Not being of a religious persuasion I Googled this and the majority of the links appeared to point to this being a Catholic prayer. My father is most definitely not of that faith and I couldn’t imagine him giving her anything like this.

Curious, I contacted him and asked whether the ring had any special significance. It seemed however that this wasn’t from him, and neither was the smaller gold wedding band. He didn’t know where they were from.

Only the larger gold band appeared to jog any memory, and it was this one that symbolised their marriage.

The others it seemed were most likely the remains of my mother’s first marriage in 1962, which was to a Catholic.

She and he had (by all accounts) a violent and tumultuous relationship, which resulted in her absconding a year after they married and ultimately divorcing him in 1972 before hitching her wagon to my dad.

So why was she wearing the rings from her first marriage when she died?

She still bore her first husband’s surname when my dad and she met, apparently having no willingness to officially separate unless she was going to re-marry (according to my uncle).

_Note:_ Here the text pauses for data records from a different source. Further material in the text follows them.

DFT results

- TiNbMo$_2$ in Imm2, orthorhombic, (010) surface, 4.4-Å-thick slab: DFT (LDA) (remark: doubtful: it includes the strain energy of another functional's geometry) surface energy 2.72 J/m2
- ZnIn$_2$ in I4/mcm, tetragonal, (101) surface, 8.6-Å-thick slab: DFT-PBE surface energy 0.44 J/m2
- LaAl2Ge2 in P-3m1, (11-20) surface, 6.5 Å film: DFT-PBEsol (remark: doubtful: it includes the strain energy of another functional's geometry) surface energy 0.98 J/m2
- LiMnPO$_4$ in I$\bar{4}$, tetragonal, (100) surface, 12.1-Å-thick slab: DFT-PBEsol surface energy 0.62 J/m2
- VTaC$_2$ in R$\bar{3}$m, rhombohedral, (10$\bar{1}$0) surface, 4.4-Å-thick slab: DFT-PBEsol surface energy 3.92 J/m2
- Pb2SSe in P4/nmm, (100) surface, 8.6 Å film: DFT-PBEsol surface energy 0.33 J/m2
- TiSi in Cmmm, orthorhombic, (100) surface, 5.4-Å-thick slab: DFT (LDA) (remark: doubtful: it includes the strain energy of another functional's geometry) surface energy 2.04 J/m2
- trigonal Cd2AsBr in P3m1, No. 156, (11-20) slab, 8.9 Å thick film: PBEsol+D3(BJ) (remark: doubtful: it includes the strain energy of another functional's geometry) surface energy 0.33 J/m2
- zinc blende HgTe, (110) surface, 7.0-Å-thick slab: SevenNet-0 (machine-learned potential) surface energy 0.10 J/m2
- NbW in Cmmm, (010) surface, 20.5 Å film: DFT-r2SCAN (remark: doubtful: it includes the strain energy of another functional's geometry) surface energy 2.80 J/m2
- tetragonal BaFe$_2$As$_2$, (101) surface, 11.4-Å-thick slab: DFT-r2SCAN (remark: doubtful: it includes the strain energy of another functional's geometry) surface energy 1.29 J/m2
- Co$_2$GaAl$_2$ in P3m1, trigonal, (11$\bar{2}$0) surface, 6.0-Å-thick slab: DFT-PBEsol surface energy 1.91 J/m2
- ordered W$_{0.5}$Mo$_{0.5}$Si$_2$ in C2/m, monoclinic, (100) surface, 7.8-Å-thick slab: DFT-PBEsol surface energy 2.68 J/m2
- rutile-type CaBr$_2$ in P4$_2$/mnm, tetragonal, (001) surface, 6.6-Å-thick slab: MACE-MPA-0 (machine-learned potential) surface energy 0.36 J/m2
- rock salt LiCl, (001) surface, 5.1-Å-thick slab: PET-MAD-S 1.6 (machine-learned potential) surface energy 0.17 J/m2
- Nb in Im-3m, (111) surface, 7.5 Å film: DFT-PBE (remark: doubtful: it includes the strain energy of another functional's geometry) surface energy 2.41 J/m2; vs expt.: Nb (Im-3m): mean surface energy 2.21 J/m² (at melting point, in vacuum, zero creep)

I’ve never thought it odd that she kept wearing my father’s ring, as she was completely unable to let go of the fact their marriage had failed and despite her bitterness professed love for him (usually in a manner that suggested the absolute opposite) until the very end.

This marriage (just like her first) took close to a decade to legally draw to a close – and despite their estrangement she bitterly fought against a second divorce. To her such a thing was inconceivable.

In conversation my mother often retreated to the events of the past in order to provide justification for the arguments of the present, and seemed unable to move on from any event where she felt harsly treated. When I was at home her daily reality often hovered somewhere between 1968 and 1978 and she chewed over the fat of this part of the past whenever she could.

This period was in retrospect one of recovery from violence, and renewed love. It was also one which letters showed was not easy for her, and she did not end up with the life she expected.

One had to be careful therefore (both then and in later years) to avoid heading toward many subjects relating to this period. Whilst this pivotal decade provided her with many happy memories these could quickly link to ones of bitter unhappiness. Once you entered this territory there was rarely an exit sign that was easy to find.

I never heard in all the years I knew her a single reminiscence of her first husband that was positive or forgiving. Given the level of violence I have been told about independently of her version of events this is probably understandable.

I’m not sure then (with these contexts in mind) quite how to view the three of these. Part of me wants nothing to do with them, but like with her bear I know that if I give them away or sell them because I don’t like how they make me feel, in the long term I will do myself a disservice.

One of them symbolises her union with my father, which is a good thing (despite its many tempests) because my brother and I are alive and are inseparable friends. My Dad is also slowly beginning to find peace with the past as I am, so that too is positive.

The other two symbolise a violent, impulsive and often confused past. A part of her life I thankfully wasn’t alive to experience.

The three combined could be interpreted as an unwillingness to let go of the past and move on… but also maybe they show a need to remember past love, however wrong it may have ultimately turned out.

I don’t own any other item that is made of gold since I’m not much into bling or displays of wealth, and I’m not married. Because of this I’m surprised by how heavy these small items are when I hold them in my hand.

Their emotional weight is much the same.

I think I’m going to keep these rings, and get them out of storage again in a few years. It will be interesting to see what they mean then – and what I will feel when I look at and hold these strange little bands of metal.